We live in an ever-growing age of surveillance, hacking, and tracking. Thankfully, a few companies are taking a positive stance on privacy. Unfortunately, adding new shiny features can reduce privacy.
In this case, we look at an interesting issue with iMessage that nets you the IP of a sender. This is a quick read, I promise. This isn't necessarily a MAJOR issue, however, I think it's something people should be aware of.
Did you recently upgrade to the latest and greatest Apple iOS or MacOS? I'm glad to report that newly added features are great and things are much faster.
One notable change is with the iMessage system. With the addition of stickers, effects, previews, and little thumbs up/downs, you can interact with your friends in a new way. What if I told you, however, that the changes to iMessage are also giving your IP away?
"How is it giving me away?"
Unfortunately, if you (an iPhone or Mac user with the latest iOS/MacOS Sierra) sends a link to someone, you disclose your IP address to the destination web server. This means when you send Joe a link to Bob's site, Bob will now see your IP, even if you didn't click on it. Pretty nifty, eh?
Here's an example where I sent myself my own site. When tailing the output of nginx access logs, my IP is disclosed at the time of sending the message:
To double check what I was looking at, I had a friend send me a link to my site (they are on iOS 10 and also on MacOS Sierra). Before the message even completely rendered in my iMessage, my access logs already had their IP.
Additionally, your IP is disclosed even if you send a link to someone that doesn't have an iPhone.
Sure, I may seem paranoid. To me, however, this presents an interesting problem to privacy. This tells me that if any government entity or malicious actor is looking to uncover IPs of a target user and they know they have an Apple product, they can send them a link to a site/server of which they control. OR, better yet, the attacker can setup a site which appeals to a group or movement and just has to wait.
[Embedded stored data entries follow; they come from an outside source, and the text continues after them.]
[PBEsol] argutite (germanium dioxide), migration of the Mn interstitial, path: the lowest for long-range travel along one line, charge +3 (remark: the supercell may bias an open shell's anisotropy; not checked against measurements): lowest principal value of the elastic dipole difference, saddle point minus orientation-averaged ground state (positive = expansive) = -2.1 eV, ΔP2 (ΔP1 ≤ ΔP2 ≤ ΔP3), principal values of the saddle-point elastic dipole minus the orientation-averaged ground-state dipole, positive = expansive = 2.3 eV, largest eigenvalue of ΔPij = Pij(saddle) − ⟨Pij(ground state)⟩ averaged over orientations (positive for lattice expansion) = 2.3 eV
[r2SCAN] 2H-aluminum nitride, migration of the Cr interstitial, path: the lowest for long-range travel within one plane, charge +3 (remark: a rival form or path lies close; the supercell may bias an open shell's anisotropy; not checked against measurements): lowest principal value of the elastic dipole difference, saddle point minus orientation-averaged ground state (positive = expansive) = -3.1 eV, ΔP2 (ΔP1 ≤ ΔP2 ≤ ΔP3), principal values of the saddle-point elastic dipole minus the orientation-averaged ground-state dipole, positive = expansive = 7.6 eV, largest eigenvalue of ΔPij = Pij(saddle) − ⟨Pij(ground state)⟩ averaged over orientations (positive for lattice expansion) = 10.5 eV
[HSE06] CuAu-I ordered InGaAs2, migration of the Al interstitial, an ordered alloy, path: the lowest for long-range travel within one plane, charge +3 (remark: not checked against measurements): lowest principal value of the elastic dipole difference, saddle point minus orientation-averaged ground state (positive = expansive) = -3.8 eV, ΔP2 (ΔP1 ≤ ΔP2 ≤ ΔP3), principal values of the saddle-point elastic dipole minus the orientation-averaged ground-state dipole, positive = expansive = -2.7 eV, largest eigenvalue of ΔPij = Pij(saddle) − ⟨Pij(ground state)⟩ averaged over orientations (positive for lattice expansion) = -2.3 eV
[HSE06] beta-gallium oxide, migration of the B interstitial, path: the lowest for long-range travel along one line, charge +3 (remark: a rival form or path lies close; not checked against measurements): lowest principal value of the elastic dipole difference, saddle point minus orientation-averaged ground state (positive = expansive) = -6.3 eV, ΔP2 (ΔP1 ≤ ΔP2 ≤ ΔP3), principal values of the saddle-point elastic dipole minus the orientation-averaged ground-state dipole, positive = expansive = 1.7 eV, largest eigenvalue of ΔPij = Pij(saddle) − ⟨Pij(ground state)⟩ averaged over orientations (positive for lattice expansion) = 4.5 eV
[HSE06] cubic yttrium oxide, migration of the Al interstitial, path: the lowest for long-range travel, charge +3 (remark: not checked against measurements): lowest principal value of the elastic dipole difference, saddle point minus orientation-averaged ground state (positive = expansive) = -12.5 eV, ΔP2 (ΔP1 ≤ ΔP2 ≤ ΔP3), principal values of the saddle-point elastic dipole minus the orientation-averaged ground-state dipole, positive = expansive = -1.3 eV, largest eigenvalue of ΔPij = Pij(saddle) − ⟨Pij(ground state)⟩ averaged over orientations (positive for lattice expansion) = 0.6 eV
[RPBE] MnP-type nickel monosilicide (space group Pnma), Ni-vacancy-assisted migration of Ni-site Cr, path: the lowest for long-range travel along one line (remark: a rival form or path lies close; not checked against measurements): lowest principal value of the elastic dipole difference, saddle point minus orientation-averaged ground state (positive = expansive) = -5.6 eV, ΔP2 (ΔP1 ≤ ΔP2 ≤ ΔP3), principal values of the saddle-point elastic dipole minus the orientation-averaged ground-state dipole, positive = expansive = -0.1 eV, largest eigenvalue of ΔPij = Pij(saddle) − ⟨Pij(ground state)⟩ averaged over orientations (positive for lattice expansion) = 15.6 eV
[r2SCAN] monoclinic zirconia, migration of the K interstitial, path: the lowest for long-range travel along one line, charge +1 (remark: a rival form or path lies close; not checked against measurements): lowest principal value of the elastic dipole difference, saddle point minus orientation-averaged ground state (positive = expansive) = -1.9 eV, ΔP2 (ΔP1 ≤ ΔP2 ≤ ΔP3), principal values of the saddle-point elastic dipole minus the orientation-averaged ground-state dipole, positive = expansive = 14.3 eV, largest eigenvalue of ΔPij = Pij(saddle) − ⟨Pij(ground state)⟩ averaged over orientations (positive for lattice expansion) = 16.2 eV
[HSE06] hafnon (hafnium silicate), migration of the La interstitial, path: the lowest for long-range travel along one line, charge +3 (remark: not checked against measurements): lowest principal value of the elastic dipole difference, saddle point minus orientation-averaged ground state (positive = expansive) = -28.1 eV, ΔP2 (ΔP1 ≤ ΔP2 ≤ ΔP3), principal values of the saddle-point elastic dipole minus the orientation-averaged ground-state dipole, positive = expansive = 12.2 eV, largest eigenvalue of ΔPij = Pij(saddle) − ⟨Pij(ground state)⟩ averaged over orientations (positive for lattice expansion) = 22.8 eV
[HSE06] 3C-SiC (space group F-43m), La migration by the interstitial mechanism, path: the lowest for long-range travel, charge +3 (remark: not checked against measurements): lowest principal value of the elastic dipole difference, saddle point minus orientation-averaged ground state (positive = expansive) = -17.1 eV, ΔP2 (ΔP1 ≤ ΔP2 ≤ ΔP3), principal values of the saddle-point elastic dipole minus the orientation-averaged ground-state dipole, positive = expansive = 7.5 eV, largest eigenvalue of ΔPij = Pij(saddle) − ⟨Pij(ground state)⟩ averaged over orientations (positive for lattice expansion) = 11.3 eV
[PBEsol] rutile tin dioxide, migration of the As interstitial, path: the lowest for long-range travel, charge +3 (remark: depends on the cell's size; a rival form or path lies close; not checked against measurements): lowest principal value of the elastic dipole difference, saddle point minus orientation-averaged ground state (positive = expansive) = -19.6 eV, ΔP2 (ΔP1 ≤ ΔP2 ≤ ΔP3), principal values of the saddle-point elastic dipole minus the orientation-averaged ground-state dipole, positive = expansive = 8.8 eV, largest eigenvalue of ΔPij = Pij(saddle) − ⟨Pij(ground state)⟩ averaged over orientations (positive for lattice expansion) = 18.4 eV
[PBEsol] fcc aluminum, Al-vacancy-assisted migration of Al-site Ge, path: the lowest for long-range travel (remark: this method missed its lab check): lowest principal value of the elastic dipole difference, saddle point minus orientation-averaged ground state (positive = expansive) = 0.0 eV, ΔP2 (ΔP1 ≤ ΔP2 ≤ ΔP3), principal values of the saddle-point elastic dipole minus the orientation-averaged ground-state dipole, positive = expansive = 1.0 eV, largest eigenvalue of ΔPij = Pij(saddle) − ⟨Pij(ground state)⟩ averaged over orientations (positive for lattice expansion) = 4.2 eV
[HSE06] rock-salt magnesium oxide, migration of the Ga interstitial, path: the lowest for long-range travel, charge +1 (remark: a rival form or path lies close; not checked against measurements): lowest principal value of the elastic dipole difference, saddle point minus orientation-averaged ground state (positive = expansive) = -7.5 eV, ΔP2 (ΔP1 ≤ ΔP2 ≤ ΔP3), principal values of the saddle-point elastic dipole minus the orientation-averaged ground-state dipole, positive = expansive = 3.3 eV, largest eigenvalue of ΔPij = Pij(saddle) − ⟨Pij(ground state)⟩ averaged over orientations (positive for lattice expansion) = 13.7 eV
[RPBE] body-centered cubic tungsten, migration of the F interstitial, path: the lowest for long-range travel (remark: the same calculation in PBEsol missed its lab check): lowest principal value of the elastic dipole difference, saddle point minus orientation-averaged ground state (positive = expansive) = -6.1 eV, ΔP2 (ΔP1 ≤ ΔP2 ≤ ΔP3), principal values of the saddle-point elastic dipole minus the orientation-averaged ground-state dipole, positive = expansive = 2.5 eV, largest eigenvalue of ΔPij = Pij(saddle) − ⟨Pij(ground state)⟩ averaged over orientations (positive for lattice expansion) = 5.1 eV
[HSE06] C (space group Fd-3m), As migration by the interstitial mechanism, path: the lowest for long-range travel, charge +1 (remark: a change of spin could lower the barrier; the same calculation in r2SCAN missed its lab check): lowest principal value of the elastic dipole difference, saddle point minus orientation-averaged ground state (positive = expansive) = -19.9 eV, ΔP2 (ΔP1 ≤ ΔP2 ≤ ΔP3), principal values of the saddle-point elastic dipole minus the orientation-averaged ground-state dipole, positive = expansive = 2.6 eV, largest eigenvalue of ΔPij = Pij(saddle) − ⟨Pij(ground state)⟩ averaged over orientations (positive for lattice expansion) = 22.1 eV
[r2SCAN] C54 titanium disilicide (space group Fddd), migration of the H interstitial, path: the lowest for long-range travel along one line (remark: a rival form or path lies close; not checked against measurements): lowest principal value of the elastic dipole difference, saddle point minus orientation-averaged ground state (positive = expansive) = -1.1 eV, ΔP2 (ΔP1 ≤ ΔP2 ≤ ΔP3), principal values of the saddle-point elastic dipole minus the orientation-averaged ground-state dipole, positive = expansive = -0.8 eV, largest eigenvalue of ΔPij = Pij(saddle) − ⟨Pij(ground state)⟩ averaged over orientations (positive for lattice expansion) = 4.1 eV
[r2SCAN] diamond cubic silicon (space group Fd-3m), Si-vacancy-assisted migration of Si-site B, path: the lowest for long-range travel, charge -1 (remark: a rival form or path lies close; this method missed its lab check): lowest principal value of the elastic dipole difference, saddle point minus orientation-averaged ground state (positive = expansive) = -19.8 eV, ΔP2 (ΔP1 ≤ ΔP2 ≤ ΔP3), principal values of the saddle-point elastic dipole minus the orientation-averaged ground-state dipole, positive = expansive = -4.2 eV, largest eigenvalue of ΔPij = Pij(saddle) − ⟨Pij(ground state)⟩ averaged over orientations (positive for lattice expansion) = 5.9 eV
[r2SCAN] HfZrO4 (space group Pc), H migration by the interstitial mechanism, an ordered alloy, path: the lowest for long-range travel within one plane, charge +1 (remark: a rival form or path lies close; not checked against measurements): lowest principal value of the elastic dipole difference, saddle point minus orientation-averaged ground state (positive = expansive) = -4.6 eV, ΔP2 (ΔP1 ≤ ΔP2 ≤ ΔP3), principal values of the saddle-point elastic dipole minus the orientation-averaged ground-state dipole, positive = expansive = -0.6 eV, largest eigenvalue of ΔPij = Pij(saddle) − ⟨Pij(ground state)⟩ averaged over orientations (positive for lattice expansion) = 7.6 eV
[r2SCAN] bixbyite indium oxide (space group Ia-3), migration of the Ga interstitial, path: the lowest for long-range travel, charge +3 (remark: a rival form or path lies close; not checked against measurements): lowest principal value of the elastic dipole difference, saddle point minus orientation-averaged ground state (positive = expansive) = -13.0 eV, ΔP2 (ΔP1 ≤ ΔP2 ≤ ΔP3), principal values of the saddle-point elastic dipole minus the orientation-averaged ground-state dipole, positive = expansive = -0.2 eV, largest eigenvalue of ΔPij = Pij(saddle) − ⟨Pij(ground state)⟩ averaged over orientations (positive for lattice expansion) = 1.8 eV
[HSE06] HfO2 (hafnium oxide) (space group Pca2_1), migration of the Br interstitial, path: the lowest for long-range travel along one line, charge +1 (remark: a rival form or path lies close; not checked against measurements): lowest principal value of the elastic dipole difference, saddle point minus orientation-averaged ground state (positive = expansive) = -14.0 eV, ΔP2 (ΔP1 ≤ ΔP2 ≤ ΔP3), principal values of the saddle-point elastic dipole minus the orientation-averaged ground-state dipole, positive = expansive = -5.5 eV, largest eigenvalue of ΔPij = Pij(saddle) − ⟨Pij(ground state)⟩ averaged over orientations (positive for lattice expansion) = 12.2 eV
[RPBE] fcc iridium (space group Fm-3m), Ir-vacancy-assisted migration of Ir-site Mn, path: the lowest for long-range travel (remark: a rival form or path lies close; the same calculation in PBEsol missed its lab check): lowest principal value of the elastic dipole difference, saddle point minus orientation-averaged ground state (positive = expansive) = -2.2 eV, ΔP2 (ΔP1 ≤ ΔP2 ≤ ΔP3), principal values of the saddle-point elastic dipole minus the orientation-averaged ground-state dipole, positive = expansive = 3.0 eV, largest eigenvalue of ΔPij = Pij(saddle) − ⟨Pij(ground state)⟩ averaged over orientations (positive for lattice expansion) = 13.9 eV
[r2SCAN] Rh (space group Fm-3m), W migration by the vacancy mechanism, path: the lowest for long-range travel, on Rh's site, paired with a vacancy of Rh (remark: a rival form or path lies close; the same calculation in PBEsol missed its lab check): lowest principal value of the elastic dipole difference, saddle point minus orientation-averaged ground state (positive = expansive) = -1.6 eV, ΔP2 (ΔP1 ≤ ΔP2 ≤ ΔP3), principal values of the saddle-point elastic dipole minus the orientation-averaged ground-state dipole, positive = expansive = 1.2 eV, largest eigenvalue of ΔPij = Pij(saddle) − ⟨Pij(ground state)⟩ averaged over orientations (positive for lattice expansion) = 11.7 eV
[HSE06] theta-alumina, migration of the Na interstitial, path: the lowest for long-range travel along one line, charge +1 (remark: a rival form or path lies close; not checked against measurements): lowest principal value of the elastic dipole difference, saddle point minus orientation-averaged ground state (positive = expansive) = -1.2 eV, ΔP2 (ΔP1 ≤ ΔP2 ≤ ΔP3), principal values of the saddle-point elastic dipole minus the orientation-averaged ground-state dipole, positive = expansive = 2.7 eV, largest eigenvalue of ΔPij = Pij(saddle) − ⟨Pij(ground state)⟩ averaged over orientations (positive for lattice expansion) = 3.5 eV
[PBEsol] zinc-blende gallium phosphide (space group F-43m), migration of the O interstitial, path: the lowest for long-range travel, charge 0 (remark: not checked against measurements): lowest principal value of the elastic dipole difference, saddle point minus orientation-averaged ground state (positive = expansive) = -3.0 eV, ΔP2 (ΔP1 ≤ ΔP2 ≤ ΔP3), principal values of the saddle-point elastic dipole minus the orientation-averaged ground-state dipole, positive = expansive = 0.2 eV, largest eigenvalue of ΔPij = Pij(saddle) − ⟨Pij(ground state)⟩ averaged over orientations (positive for lattice expansion) = 1.7 eV
[PBEsol] hexagonal La2O3 (space group P-3m1), K migration by the interstitial mechanism, path: the lowest for long-range travel within one plane, charge +1 (remark: not checked against measurements): lowest principal value of the elastic dipole difference, saddle point minus orientation-averaged ground state (positive = expansive) = -1.9 eV, ΔP2 (ΔP1 ≤ ΔP2 ≤ ΔP3), principal values of the saddle-point elastic dipole minus the orientation-averaged ground-state dipole, positive = expansive = 4.4 eV, largest eigenvalue of ΔPij = Pij(saddle) − ⟨Pij(ground state)⟩ averaged over orientations (positive for lattice expansion) = 26.2 eV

Assuming that the target sends that link to a friend or group using iMessage, the government or malicious actor just got the target IP.
The Problem #2
Aside from a malicious threat actor or the gubment, I'd be willing to bet that this is also a wonderful way for websites to obtain IPs for further analytics, tracking, and traffic.
Imagine how many IPs of Apple users are given away to sites now? #Marketing!
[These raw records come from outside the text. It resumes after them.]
Simulation summary

Pd₂Cu₂Au₅ [P-1]; r²SCAN; mean interband ε2 from 800 to 2500 nm 21
Sr2La4Sb3O2 [I4/mmm]; r2SCAN+rVV10; mean interband ε2 from 800 to 2500 nm 11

Simulation summary

Crystal	Symmetry	Theory	Estimated Ce³⁺ 5d→4f emission energy [eV]
CuCa3Sr3Li8P3N12	P2_1	an estimate of Ce³⁺'s light (r2SCAN+U ΔSCF and a learned potential's force constants, scaled to measurement)	1.26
We ran r2SCAN meta-GGA on KCo2As2 (I4/mmm) and found that its atomic volume is 19.1 Å^3/atom.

Simulation summary

| compound | symmetry | case | theory | remark | result |
|---|---|---|---|---|---|
| hafnon (hafnium silicate) | - | substitutional fluorine on the oxygen site, charge 0, spin 1/2, about Cs symmetry, nucleus: O with 1 Si at 1.62 Å and 2 Hf at 2.10 to 2.30 Å, 1.62 Å from the atom with the most spin, mean of 2 alike | r2SCAN on HSE06 geometries | this charge is never the stable one; the sign means little, as η is near 1 | ¹⁷O CQ 2.73 MHz |
| rs-ZnO with 4.17 cation% Cd | - | fully relaxed Zn46Cd2O48 supercell, one special quasi-random structure | PBEsol | the same calculation in r2SCAN+rVV10 missed its lab check | ΔE vs. wurtzite (B4) 220.8 meV per formula unit |
| CH3OH(ads) → CH2OH(ads) + H(ads) on the Pt(111) surface | - | - | rev-vdW-DF2 | this method missed its lab check | reaction barrier measured from the adsorbed reactant 0.64 eV; Ea,app (from the gas-phase reactant) 0.06 eV |
| the gas-phase dissociation AlMe2(iPr) → AlMe2 + iPr | - | - | ωB97M-V//ωB97X-D3(BJ) | not checked against measurements | bond dissociation energy at 0 K 3.14 eV |
| one adsorbed Rh atom at a B-type step (triangular microfacet) of Rh(111) with an alternating Rh–Al step edge | - | - | transition-state theory on RPBE with PBEsol's prefactor | the same calculation in r2SCAN+rVV10 missed its lab check on barriers; the adatom is metastable, as it's lower once it enters or rearranges the surface; the added element's arrangement is assumed | downhill hop rate across the step edge, per path, 25 °C 10 s⁻¹; downhill hop rate across the step edge, per path, 100 °C 1900 s⁻¹; downhill hop rate across the step edge, per path, 250 °C 760000 s⁻¹; downhill hop rate across the step edge, per path, 400 °C 2.1e+07 s⁻¹ |
| interstitial H in amorphous In2O3 | - | 180-atom sample no. 3, Fermi level at the conduction band minimum, against ½H2 | HSE06 | a learned potential made the glass; not checked against measurements | ΔEf of the most stable configuration among the sites, q = +1 -1.75 eV; E_form at the most stable site (q = -1, hydride only for q = -1) 1.29 eV |
| rock-salt magnesium oxide | - | substitutional bismuth on the magnesium site, 1E20 defects/cc, defect charge +1, free-carrier scattering off | PBEsol (partly with r2SCAN force constants) + T-matrix and Boltzmann transport | the same calculation in r2SCAN missed its lab check on dopants that give free carriers | mean rate of pure mass-difference scattering of phonons by defects at 2 THz 18 ns⁻¹; mean rate of pure mass-difference scattering of phonons by defects at 3 THz 720 ns⁻¹; mean rate of pure mass-difference scattering of phonons by defects at 4 THz 130 ns⁻¹; mean rate of pure mass-difference scattering of phonons by defects at 6 THz 42 ns⁻¹; mean rate of pure mass-difference scattering of phonons by defects at 8 THz 25 ns⁻¹; mean rate of pure mass-difference scattering of phonons by defects at 12 THz 20 ns⁻¹ |
| 2H-molybdenum ditelluride | - | substitutional yttrium on the molybdenum site | HSE06 | - | Y–Te nearest-neighbour bond length for charge -3 2.89 Å; displacement of Y from the lattice site in charge state -3 0.00 Å |
| monoclinic ZrO2 | P21/c | Cu on Zr's site, charge +2, spin 3/2, about C1 symmetry, nucleus: O with 3 Zr at 2.09 to 2.16 Å, 3.93 Å from the atom with the most spin | HSE06 | a lower, rearranged state exists; the ground state is unsure; the sign means little, as η is near 1 | ¹⁷O CQ -1.20 MHz; electric field gradient asymmetry parameter 0.95 |
| ZB gallium arsenide | - | aluminum at an interstitial site, charge state +3, free-carrier scattering neglected | HSE06 (partly with r2SCAN force constants) + T-matrix and Boltzmann transport | the same calculation in r2SCAN missed its lab check on dopants that give free carriers; the defect's scattering is probably a little low | phonon thermal conductivity at 300 K and a defect density of 1 × 10¹⁷ cm⁻³ 46.1 W m-1 K-1; phonon thermal conductivity at 300 K and a defect density of 1 × 10¹⁸ cm⁻³ 45.7 W m-1 K-1; phononic thermal conductivity at 300 K with 1 × 10¹⁹ defects per cubic centimetre 41.9 W m-1 K-1; lattice thermal conductivity (LTC) with 1 × 10^20 defects/cm^3 at T = 300 K 27.5 W m-1 K-1; κph (T = 300 K, n_def = 1 × 10²¹ cm⁻³) 13.2 W m-1 K-1 |
| ZrCl4 on the fully Si–H terminated Si(110) surface | - | molecular adsorption, coverage 0.80 nm⁻² | ωB97M-V//r2SCAN+rVV10 | not checked against measurements | adsorbate binding energy Eb (more negative = stronger binding) -0.46 eV |
| amorphous TiO2 surface with an OH density of 4.1 nm⁻² | - | reaction O-H* + MoCl5 → O-MoCl4* + HCl at a full inhibitor layer of bis(dimethylamino)dimethylsilane (bound by SiMe2(NMe2)2 + H* → SiC4H12N* + C2H7N; 2.0 per nm²), supercell area 1.46 nm², p_gas = 10 Pa | transition-state theory on r2SCAN+rVV10 | not checked against measurements; one patch of a glass that a learned potential made; the adsorbed precursor is ionized, so this holds only at about one per cell; with estimated vibrations | Arrhenius activation energy of the surface reaction starting from the adsorbed state at 400 °C 0.46 eV; log10(A / s⁻¹) for the reaction from the adsorbed state at 400 °C 12.6; log k (base 10, k in s⁻¹) for the surface reaction from the adsorbed state at 400 °C 9.1 |
| the aqueous equilibrium [Ni(H2O)6]²⁺ + C7H5O2⁻ ⇌ [Ni(C7H5O2)(H2O)5]⁺ + H2O | - | ligand, in any protonation state: benzoate | ωB97M-V/SMD//B3LYP-D4 with 12 explicit outer waters | this method missed its lab check; the method's mean absolute error on like measurements is 1.8 log units | binding constant expressed as log10 K at 25 °C 4.7; standard molar Gibbs energy of reaction at 25 °C -26.9 kJ mol⁻¹ |
| antiparallel bilayer of WS2 in AbA CbC stacking | - | stacking notation starts at the bottom, capitals mark anions | LDA | not checked against measurements | energy relative to AbA BaB stacking 28.71 meV per unit cell; interlayer spacing d (between the facing atomic planes) 3.067 Å; ω_shear (rigid layers) 12.2 1/cm; rigid-layer compressional mode frequency 24.9 1/cm |
| InAl7N8 | Cm | interstitial Cr, an ordered alloy | r²SCAN | a lower state may be missing | no. of unpaired e⁻ (charge +3) 3; no. of unpaired e⁻ (charge 0) 0.0; Cr local moment for q = +3 (PAW sphere) 2.47 μB |
| clean Ir(111) surface | - | Cl atom (bonded to Al) of intact adsorbed AlCl3, adsorbed at an areal density of 0.98/nm² | r2SCAN on r2SCAN+rVV10 geometries | - | Bader atomic charge q(Cl) in the electronic ground state -0.79 e; Bader charge on core-ionised Cl, counting the hole's positive charge -0.02 e; change in adsorbate Bader electron population from the ground state to the core-hole state (overestimates electron transfer) 0.48 |
| amorphous SiO2 containing one OH for every six silicon atoms (simulated as Si36O75H6) | - | reaction Si-O + H2 → Si-H + H-O of one molecule with one Si-O bond, at a typical Si–O–Si linkage of 131°, breaking bond 1.62 Å, target Si bonded to 4 O, leaving O to 2 Si | PBE0-D3(BJ) on r2SCAN+rVV10 geometries | the glass is a bond-switching model | theoretical zone-centre energy gap of the cell prior to the molecule's arrival 8.18 eV; theoretical supercell band gap at Γ with the unreacted molecule nearby 8.14 eV; theoretical zone-center band gap of the transition-state supercell 7.25 eV; theoretical Γ-point electronic gap of the cell in the reaction's final state 7.80 eV |
| La3Li4Ge4 | Immm | relaxed using the r2SCAN functional, a the shortest axis and c the longest | HSE06 + Boltzmann transport with a constant mean free path | the same calculation in r2SCAN missed its lab check; so anisotropic that a polycrystal's value can lie far from the mean | single-band carrier concentration at 295 K from the absolute value of the mean RH 0.827 ×10²² cm⁻³; Hall mobility per nm of mean free path at 295 K 2.13 cm²/Vs |
| Re(0001) with 1.0 Cl/nm² on the terrace | - | etch step *ReCl2 + *Cl → ReCl3(g) (the Re is an adatom, and takes Cl from the terrace), in-plane supercell area: 1.05 nm2 | rev-vdW-DF2//r2SCAN+rVV10 | not checked against measurements; a higher saddle may lie on the way; the open-shell product is less sure | effective activation energy Ea,eff (largest uphill climb from any state to a later one, desorption included) 6.44 eV |
| an SnS-type monolayer of SnSe | - | at +2% biaxial strain, relaxed from a polar start | PBEsol with spin-orbit coupling | not checked against measurements | valence band maximum relative to the vacuum above (at 0.80 of the way from Γ to X) -4.441 eV; conduction band minimum relative to the vacuum above (at 0.80 of the way from Γ to X) -3.644 eV |
| surface of amorphous InGaZnO4, initially clean, on which O atoms at an areal density of 6.0 nm⁻² have each been replaced with 2 Br | - | reaction O(surface) + 2 HBr(g) → 2 Br(surface) + H2O(g), in-plane supercell area: 1.16 nm2 | RPBE//r2SCAN+rVV10 | not checked against measurements; a rebuilt layer, which a real surface needn't reach; one patch of a glass that a learned potential made | average ΔE of reaction over the coverage range from zero to the present coverage -1.75 eV; average reaction energy from 3.4 per nm² to this coverage -1.74 eV |
| self-trapped holes (a peroxide at charge +2) in amorphous In-Ga oxide (In:Ga = 1:1) | - | on atoms within a few Å of an O site at the top of the valence band, originally bonded to Ga at 1.85 Å, In at 2.02 Å, In at 2.22 Å, Fermi level at the conduction band minimum, against the perfect film | HSE06 | a learned potential made the glass; not checked against measurements, and a related check on crystals missed; one site in one model | formation energy at charge +2 2.71 eV |
| polar orthorhombic Pca2₁ HfO2 with an O vacancy at the 180° domain wall on (010) | - | tetragonal order retained and polar layers in registry across the DW, defect charge +2, site (0.25, 0.75, 0.25) of the nonpolar reference cell, O site coordination 3, 1 defect/53 Å² of DW, DW propagation by intra-tetrahedral O displacement | r2SCAN on r2SCAN+rVV10 geometries | not checked against measurements | barrier to domain-wall motion in the defect-free reference, same wall area 0.282 eV |
| the gas-phase dissociative ionization e⁻ + BF3(thf) → BF3 + THF⁺ + 2 e⁻ | - | thf: tetrahydrofuran | ωB97M-V//ωB97X-D3(BJ) | not checked against measurements | thermochemical threshold Eth(0 K) 9.96 eV |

Want to Track Apple Users Sending On iMessage?####
Just filter for lines in your access log containing:
"GET /apple-touch-icon.png HTTP/1.1"
"GET /apple-touch-icon-precomposed.png HTTP/1.1"
There you go, you can now track when someone using an updated iPhone or Mac sends someone your site.
- Check out other messaging apps like Wickr/Wire (not ideal to all)
- Disable iMessage (also not ideal)
Tweet to https://twitter.com/_infosecdude_ and let me know if you find other solutions. If you do, I'm more than happy to add it to here and mention you. Or hey, I'm open to seeing what projects you make to further track people.
Yes, I am aware that anyone can operate a server and that simply visiting a site will give away an IP... and that this assumes a person/target will actually relay the content via iMessage.